Study text -
•••••

A Cross-Platform Data set for the TREC Contextual Suggestion track

Data

TREC Contextual Suggestion

In an attempt to address these limitations, we release a collection that was crawled very carefully to be homogeneous, cross-platform and context-aware. More specifically, we release the collection that we used for our participation at the TREC Contextual Suggestion track performing best in both phases of the track. The collection was crawled from two major LBSNs and comes with two crowdsourced contextual appropriateness collections. More details can be found in our SIGIR resource paper as well as the following:

"Contextual Appropriateness Features and Labels": The contextual appropriateness collection consists of 1,969 pairs of trip descriptors and venue categories as features. In order to enable researchers to train their models using the contextual appropriateness of venues, we created another collection providing ground truth assessments for the contextual appropriateness of the venue categories. It completes the contextual information (i.e., trip type, group type, trip duration) for 10% of the whole TREC collection. This collection contains 760 rows including the features we already created using crowdsourcing and the context-appropriateness labels for venues. The 10% of labeled data allows to model the venues’ contextual appropriateness given the users’ context and to make prediction for the remaining 90% of the data.

•••••

Exercise goal -
According to the web page on the TREC Contextual Suggestion data set, how many pairs of trip descriptors and venue categories make up the contextual appropriateness collection?

•••••

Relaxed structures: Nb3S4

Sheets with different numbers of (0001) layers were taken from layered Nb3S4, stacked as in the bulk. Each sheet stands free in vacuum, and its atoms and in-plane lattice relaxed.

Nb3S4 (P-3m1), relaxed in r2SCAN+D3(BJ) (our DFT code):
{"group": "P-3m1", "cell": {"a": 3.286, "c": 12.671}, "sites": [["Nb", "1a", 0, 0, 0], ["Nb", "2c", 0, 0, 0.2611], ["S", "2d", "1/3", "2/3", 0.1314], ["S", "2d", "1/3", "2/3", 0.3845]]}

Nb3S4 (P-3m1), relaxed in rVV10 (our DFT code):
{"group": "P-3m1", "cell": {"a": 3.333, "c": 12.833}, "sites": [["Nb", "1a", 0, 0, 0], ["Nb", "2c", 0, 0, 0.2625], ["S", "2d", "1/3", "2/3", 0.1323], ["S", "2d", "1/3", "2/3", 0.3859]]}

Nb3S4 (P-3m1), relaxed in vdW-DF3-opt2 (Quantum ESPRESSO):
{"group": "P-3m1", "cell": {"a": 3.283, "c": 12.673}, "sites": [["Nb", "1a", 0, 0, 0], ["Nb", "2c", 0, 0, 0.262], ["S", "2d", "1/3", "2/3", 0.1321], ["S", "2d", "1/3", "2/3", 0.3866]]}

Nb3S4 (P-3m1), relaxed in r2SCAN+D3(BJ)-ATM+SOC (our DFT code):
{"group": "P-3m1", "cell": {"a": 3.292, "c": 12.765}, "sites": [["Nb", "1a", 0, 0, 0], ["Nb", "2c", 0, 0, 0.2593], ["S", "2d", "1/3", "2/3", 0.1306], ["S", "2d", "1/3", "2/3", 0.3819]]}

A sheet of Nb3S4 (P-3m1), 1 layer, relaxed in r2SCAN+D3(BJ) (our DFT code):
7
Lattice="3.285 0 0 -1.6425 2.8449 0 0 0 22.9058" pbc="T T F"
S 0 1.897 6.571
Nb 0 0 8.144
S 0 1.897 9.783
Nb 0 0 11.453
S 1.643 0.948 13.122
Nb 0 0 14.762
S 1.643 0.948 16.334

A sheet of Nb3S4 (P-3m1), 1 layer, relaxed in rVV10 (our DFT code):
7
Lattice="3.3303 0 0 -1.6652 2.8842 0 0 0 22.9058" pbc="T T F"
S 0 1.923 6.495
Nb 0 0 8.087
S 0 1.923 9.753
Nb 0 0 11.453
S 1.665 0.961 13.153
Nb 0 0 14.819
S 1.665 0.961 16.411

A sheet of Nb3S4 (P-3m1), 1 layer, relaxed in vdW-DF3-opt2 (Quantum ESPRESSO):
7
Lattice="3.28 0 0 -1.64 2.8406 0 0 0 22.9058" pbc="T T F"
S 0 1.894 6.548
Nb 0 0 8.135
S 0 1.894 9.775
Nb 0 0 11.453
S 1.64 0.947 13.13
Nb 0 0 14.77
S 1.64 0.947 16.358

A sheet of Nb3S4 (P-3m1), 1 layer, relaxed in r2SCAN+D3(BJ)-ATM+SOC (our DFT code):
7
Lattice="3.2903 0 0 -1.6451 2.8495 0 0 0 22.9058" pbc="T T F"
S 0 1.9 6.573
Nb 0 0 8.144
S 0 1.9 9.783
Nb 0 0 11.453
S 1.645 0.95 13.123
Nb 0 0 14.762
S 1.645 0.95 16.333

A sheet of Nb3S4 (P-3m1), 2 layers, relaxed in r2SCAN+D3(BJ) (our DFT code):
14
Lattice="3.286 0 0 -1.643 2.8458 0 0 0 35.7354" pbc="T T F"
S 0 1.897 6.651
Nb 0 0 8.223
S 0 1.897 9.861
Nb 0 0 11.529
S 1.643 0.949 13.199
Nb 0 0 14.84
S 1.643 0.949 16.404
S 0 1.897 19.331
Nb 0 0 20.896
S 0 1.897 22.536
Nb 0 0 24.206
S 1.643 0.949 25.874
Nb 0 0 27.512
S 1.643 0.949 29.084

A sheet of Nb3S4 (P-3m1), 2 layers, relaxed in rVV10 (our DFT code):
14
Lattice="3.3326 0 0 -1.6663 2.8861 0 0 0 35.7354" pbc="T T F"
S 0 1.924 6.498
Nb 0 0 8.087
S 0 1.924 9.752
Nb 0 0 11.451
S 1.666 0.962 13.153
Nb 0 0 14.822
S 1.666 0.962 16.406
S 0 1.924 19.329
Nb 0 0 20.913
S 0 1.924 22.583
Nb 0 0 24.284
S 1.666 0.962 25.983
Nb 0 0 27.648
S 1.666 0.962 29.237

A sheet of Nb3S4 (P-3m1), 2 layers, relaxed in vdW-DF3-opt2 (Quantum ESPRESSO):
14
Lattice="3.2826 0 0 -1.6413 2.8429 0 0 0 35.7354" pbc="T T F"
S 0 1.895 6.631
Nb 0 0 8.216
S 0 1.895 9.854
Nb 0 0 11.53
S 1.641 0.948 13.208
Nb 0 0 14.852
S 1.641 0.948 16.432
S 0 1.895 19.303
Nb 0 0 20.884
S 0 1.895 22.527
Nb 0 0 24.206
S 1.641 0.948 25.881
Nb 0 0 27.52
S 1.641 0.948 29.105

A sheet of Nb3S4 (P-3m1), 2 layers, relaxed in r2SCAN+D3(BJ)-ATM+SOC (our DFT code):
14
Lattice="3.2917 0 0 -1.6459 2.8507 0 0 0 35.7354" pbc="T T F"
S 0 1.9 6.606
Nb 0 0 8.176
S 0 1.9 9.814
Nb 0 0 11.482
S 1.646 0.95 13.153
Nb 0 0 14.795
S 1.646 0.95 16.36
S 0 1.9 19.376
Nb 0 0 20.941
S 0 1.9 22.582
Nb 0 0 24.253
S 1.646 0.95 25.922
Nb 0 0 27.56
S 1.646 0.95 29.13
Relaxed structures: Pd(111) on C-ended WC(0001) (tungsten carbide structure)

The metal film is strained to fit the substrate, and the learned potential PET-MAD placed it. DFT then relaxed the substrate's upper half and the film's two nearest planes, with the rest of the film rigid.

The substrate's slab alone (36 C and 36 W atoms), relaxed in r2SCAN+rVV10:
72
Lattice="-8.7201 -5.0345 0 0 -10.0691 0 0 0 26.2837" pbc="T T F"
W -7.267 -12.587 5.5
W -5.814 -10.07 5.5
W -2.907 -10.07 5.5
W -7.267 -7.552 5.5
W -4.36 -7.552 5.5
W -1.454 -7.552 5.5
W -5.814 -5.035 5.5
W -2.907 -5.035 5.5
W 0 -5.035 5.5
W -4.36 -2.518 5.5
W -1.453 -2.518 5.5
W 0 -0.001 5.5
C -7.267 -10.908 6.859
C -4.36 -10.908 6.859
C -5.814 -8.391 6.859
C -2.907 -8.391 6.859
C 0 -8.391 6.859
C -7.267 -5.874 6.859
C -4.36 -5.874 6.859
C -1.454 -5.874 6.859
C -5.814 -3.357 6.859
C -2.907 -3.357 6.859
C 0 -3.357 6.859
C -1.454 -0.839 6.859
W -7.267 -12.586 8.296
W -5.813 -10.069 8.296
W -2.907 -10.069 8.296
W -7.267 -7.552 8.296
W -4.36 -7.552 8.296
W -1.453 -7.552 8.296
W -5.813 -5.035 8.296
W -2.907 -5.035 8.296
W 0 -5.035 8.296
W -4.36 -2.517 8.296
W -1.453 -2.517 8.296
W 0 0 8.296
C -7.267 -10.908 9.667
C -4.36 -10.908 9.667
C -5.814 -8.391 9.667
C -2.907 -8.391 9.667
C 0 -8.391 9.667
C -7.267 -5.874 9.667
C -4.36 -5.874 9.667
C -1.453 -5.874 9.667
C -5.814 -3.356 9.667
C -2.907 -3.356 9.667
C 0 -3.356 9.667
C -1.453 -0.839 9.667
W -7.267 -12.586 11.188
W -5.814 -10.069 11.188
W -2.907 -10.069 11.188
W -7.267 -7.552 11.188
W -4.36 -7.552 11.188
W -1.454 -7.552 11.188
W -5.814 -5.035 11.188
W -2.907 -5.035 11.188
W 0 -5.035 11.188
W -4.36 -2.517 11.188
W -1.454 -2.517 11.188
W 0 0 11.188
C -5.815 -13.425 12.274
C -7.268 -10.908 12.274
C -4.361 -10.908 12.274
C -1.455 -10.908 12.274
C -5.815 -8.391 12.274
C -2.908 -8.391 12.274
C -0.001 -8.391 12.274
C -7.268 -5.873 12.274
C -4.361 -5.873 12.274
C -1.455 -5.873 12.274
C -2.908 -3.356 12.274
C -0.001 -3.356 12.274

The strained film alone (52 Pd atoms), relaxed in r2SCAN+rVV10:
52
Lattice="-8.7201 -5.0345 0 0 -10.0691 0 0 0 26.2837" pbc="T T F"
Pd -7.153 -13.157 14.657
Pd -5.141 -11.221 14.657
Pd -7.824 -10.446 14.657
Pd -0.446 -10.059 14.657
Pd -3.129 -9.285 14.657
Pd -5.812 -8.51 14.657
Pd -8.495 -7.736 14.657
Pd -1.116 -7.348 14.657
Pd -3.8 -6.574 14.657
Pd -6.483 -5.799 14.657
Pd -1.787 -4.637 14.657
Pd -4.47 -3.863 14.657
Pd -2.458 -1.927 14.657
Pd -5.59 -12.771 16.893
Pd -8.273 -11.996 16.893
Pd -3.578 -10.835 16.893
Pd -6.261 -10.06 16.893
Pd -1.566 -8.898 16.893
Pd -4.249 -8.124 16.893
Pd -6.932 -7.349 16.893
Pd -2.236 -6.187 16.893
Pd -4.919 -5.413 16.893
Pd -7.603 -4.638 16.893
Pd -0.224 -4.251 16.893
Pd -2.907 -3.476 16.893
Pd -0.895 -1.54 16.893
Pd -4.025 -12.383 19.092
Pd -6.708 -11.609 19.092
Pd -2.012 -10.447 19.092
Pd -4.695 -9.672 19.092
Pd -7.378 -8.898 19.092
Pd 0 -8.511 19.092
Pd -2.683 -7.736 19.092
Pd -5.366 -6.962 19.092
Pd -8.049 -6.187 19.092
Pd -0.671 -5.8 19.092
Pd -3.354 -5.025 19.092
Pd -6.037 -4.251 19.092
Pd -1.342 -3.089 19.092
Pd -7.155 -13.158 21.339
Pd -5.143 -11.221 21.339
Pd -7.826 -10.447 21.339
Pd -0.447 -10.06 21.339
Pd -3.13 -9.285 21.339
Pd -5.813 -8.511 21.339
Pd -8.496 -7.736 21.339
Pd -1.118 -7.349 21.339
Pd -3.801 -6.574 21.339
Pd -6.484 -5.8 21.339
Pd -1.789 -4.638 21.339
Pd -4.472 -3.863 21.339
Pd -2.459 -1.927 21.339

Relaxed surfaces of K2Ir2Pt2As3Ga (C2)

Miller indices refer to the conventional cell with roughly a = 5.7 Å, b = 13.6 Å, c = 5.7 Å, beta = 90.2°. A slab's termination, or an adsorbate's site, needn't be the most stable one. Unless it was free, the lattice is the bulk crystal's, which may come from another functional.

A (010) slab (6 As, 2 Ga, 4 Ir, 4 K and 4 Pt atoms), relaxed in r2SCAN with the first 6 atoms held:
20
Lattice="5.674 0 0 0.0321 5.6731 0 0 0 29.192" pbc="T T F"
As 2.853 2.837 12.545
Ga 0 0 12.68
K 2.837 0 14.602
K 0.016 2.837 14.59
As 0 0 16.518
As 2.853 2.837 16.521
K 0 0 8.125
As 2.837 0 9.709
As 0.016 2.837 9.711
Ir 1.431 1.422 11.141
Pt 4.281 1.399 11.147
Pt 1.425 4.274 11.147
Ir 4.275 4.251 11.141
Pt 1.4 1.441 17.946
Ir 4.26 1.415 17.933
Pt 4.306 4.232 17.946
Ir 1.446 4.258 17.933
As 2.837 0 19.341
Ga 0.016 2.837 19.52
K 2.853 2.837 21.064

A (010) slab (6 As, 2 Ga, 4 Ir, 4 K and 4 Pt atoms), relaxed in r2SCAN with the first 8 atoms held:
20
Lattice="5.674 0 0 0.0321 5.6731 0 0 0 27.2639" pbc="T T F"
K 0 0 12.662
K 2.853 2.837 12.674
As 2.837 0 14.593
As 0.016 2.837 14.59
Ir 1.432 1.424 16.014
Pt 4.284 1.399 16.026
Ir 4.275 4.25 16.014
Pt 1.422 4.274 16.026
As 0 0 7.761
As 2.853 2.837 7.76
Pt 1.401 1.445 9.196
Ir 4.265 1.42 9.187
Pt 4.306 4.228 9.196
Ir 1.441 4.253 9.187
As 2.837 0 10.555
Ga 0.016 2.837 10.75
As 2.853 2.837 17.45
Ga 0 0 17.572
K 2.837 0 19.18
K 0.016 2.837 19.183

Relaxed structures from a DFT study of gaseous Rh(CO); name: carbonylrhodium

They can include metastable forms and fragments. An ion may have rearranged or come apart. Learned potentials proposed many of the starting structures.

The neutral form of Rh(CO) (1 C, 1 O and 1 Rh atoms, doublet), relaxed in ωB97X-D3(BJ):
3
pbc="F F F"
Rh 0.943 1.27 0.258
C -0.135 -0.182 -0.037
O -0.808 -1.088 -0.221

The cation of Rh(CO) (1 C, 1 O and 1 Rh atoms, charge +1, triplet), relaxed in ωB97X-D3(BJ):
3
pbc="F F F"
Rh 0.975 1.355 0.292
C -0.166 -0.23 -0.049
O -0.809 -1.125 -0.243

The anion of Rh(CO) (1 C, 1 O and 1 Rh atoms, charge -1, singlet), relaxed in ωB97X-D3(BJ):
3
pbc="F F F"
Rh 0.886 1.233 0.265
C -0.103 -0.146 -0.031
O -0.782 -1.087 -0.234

•••••

Answer -
1,969 pairs